Integrity monitoring for precise orbit determination of LEO satellites

Abstract

AbstractDue to an increasing requirement for high accuracy orbital information for low Earth orbit (LEO) satellites, precise orbit determination (POD) of LEO satellites is a topic of growing interest. To assure the safety and reliability of the applications requiring high accuracy LEO orbits in near-real-time, integrity monitoring (IM) is an essential operation of the POD process. In this contribution, the IM strategy for LEO POD in both the kinematic and reduced-dynamic modes is investigated. The overbounding parameters of the signal-in-space range error are investigated for the GPS products provided by the International GNSS Service’s Real-Time Service and the Multi-GNSS Advanced Demonstration of Orbit and Clock Analysis service. Benefiting from the dynamic models used and the improved model strength, the test results based on the data of the LEO satellite GRACE FO-1 show that the average-case mean protection levels (PLs) can be reduced from about 3–4 m in the kinematic mode to about 1 m in the reduced-dynamic mode in the radial, along-track and cross-track directions.

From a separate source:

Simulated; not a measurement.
{"formula": "Ba3CaPt2O9", "space_group": "C2/c", "property": "magnetic ground state among collinear orders", "method": {"name": "r²SCAN", "program": "dft", "known_error": "On oxides and halides that come out as metals without a U in our tests, it told rightly whether a magnet has a net moment or is an antiferromagnet in 25 of 44, and gave moments to 32 of 38 that have no magnetic order. Its competing phases and elements may have used one too. Put on one zero, their energies agreed within 0.13 meV per atom in nine of ten, but about one magnetic run in fifty ended in another state."}, "notes": ["The moments are spins alone, and a site's is that within a sphere whose radius is about 0.4 of its atom's shortest bond.", "A label such as O1 counts that element's sites, in the structure's order.", "The values with spin–orbit coupling rest on a further run, with no atom moved and the spins started along c. All the others leave it out.", "Without a U, r²SCAN can turn an insulating oxide or halide with moments into a metal.", "r²SCAN can give a metal moments that are too large, or that the real one lacks, and can choose the wrong order."], "caution": "Some of these results are doubtful; see the notes after them.", "structure": {"cell": {"a": 5.921, "b": 10.213, "c": 14.856, "beta": 92.29}, "sites": [["Ba", "4e", 0, 0.0054, 0.25], ["Ba", "8f", 0.008, 0.332, 0.586], ["Ca", "4a", 0, 0, 0], ["Pt", "8f", 0.0169, 0.3353, 0.1591], ["O", "4e", 0, 0.4849, 0.25], ["O", "8f", 0.0303, 0.1782, 0.0864], ["O", "8f", 0.2027, 0.412, 0.4252], ["O", "8f", 0.2223, 0.2612, 0.2606], ["O", "8f", 0.2345, 0.0874, 0.9027]], "relaxed_in": "r²SCAN", "starting_structure": "a guess, made by putting other elements into another crystal's structure, and relaxing or resizing it with learned potentials"}, "values": {"magnetic_order": "ferromagnetic", "kind_of_order_is_decided_in_this_method": true, "net_moment_μB_per_formula_unit": 2.0, "magnetisation_T": 0.1, "site_moments_μB": {"Pt": 0.32, "O1": 0.08, "O2": 0.13, "O3": 0.14, "O4": 0.08, "O5": 0.14}, "spin_polarisation_at_fermi_level_percent": -96, "whole_band_gap_of_the_insulating_spin_eV": 2.84, "with_spin_orbit": {"sizes_of_spin_moments_μB": {"Pt": 0.0}, "net_spin_moment_μB_per_formula_unit": 0.0}, "without_it_on_the_same_k_points": {"sizes_of_spin_moments_μB": {"Pt": 0.32}, "net_spin_moment_μB_per_formula_unit": 2.0}, "list_of_orders": [{"order": "parallel spins", "energy_meV_per_magnetic_atom": 0}, {"order": "spins opposed in none of the Pt–Pt pairs at 2.72 Å, none at 5.80 Å and half at 5.84 Å", "energy_meV_per_magnetic_atom": 10.2}, {"order": "spins opposed in none of the Pt–Pt pairs at 2.72 Å, all at 5.80 Å and none at 5.84 Å", "energy_meV_per_magnetic_atom": 13.5}, {"order": "spins opposed in none of the Pt–Pt pairs at 2.72 Å, none at 5.80 Å and all at 5.84 Å", "energy_meV_per_magnetic_atom": 16.1}, {"order": "spins opposed in all of the Pt–Pt pairs at 2.72 Å, none at 5.80 Å and none at 5.84 Å (0.2 μB on Pt)", "energy_meV_per_magnetic_atom": 35}]}, "ground_state": {"method": "r²SCAN", "program": "dft", "energy_above_hull_meV_per_atom": 3}, "notes_on_the_results": {"notes": ["By their coarse meshes of k-points, the list's energies can be several meV off.", "The polarisation is averaged over about 0.1 eV, and is negative since it favours the minority spin.", "This is the lowest state found from 11 collinear starts. The list's distances and energies, per Pt, are from rougher runs with fewer k-points, on the structure relaxed from parallel spins. With the two compared states relaxed and with the full k-points, the best other state lies 8.1 meV per Pt higher. The list leaves out further states, from +27 up.", "It is a half-metal, with its gap in the majority spin.", "Its states at the Fermi level have no value with spin–orbit coupling, since the ground state and the further runs with it and without it don't all have the same net moment, which may or may not be the coupling's doing.", "The moments vanish in a run with spin–orbit coupling, so the magnetic order that is given may exist only without it."]}}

The overbounding mean values of the SISRE play the dominant role in the final PLs. In the reduced-dynamic mode and average-case projection, the IM availabilities reach above 99% in the radial, along-track and cross-track directions with the alert limit (AL) set to 2 m. The values are still above 98% with the AL set to 4 m, when the duty cycle of tracking is reduced to 40%, e.g., in the case of power limits for miniature satellites such as CubeSats.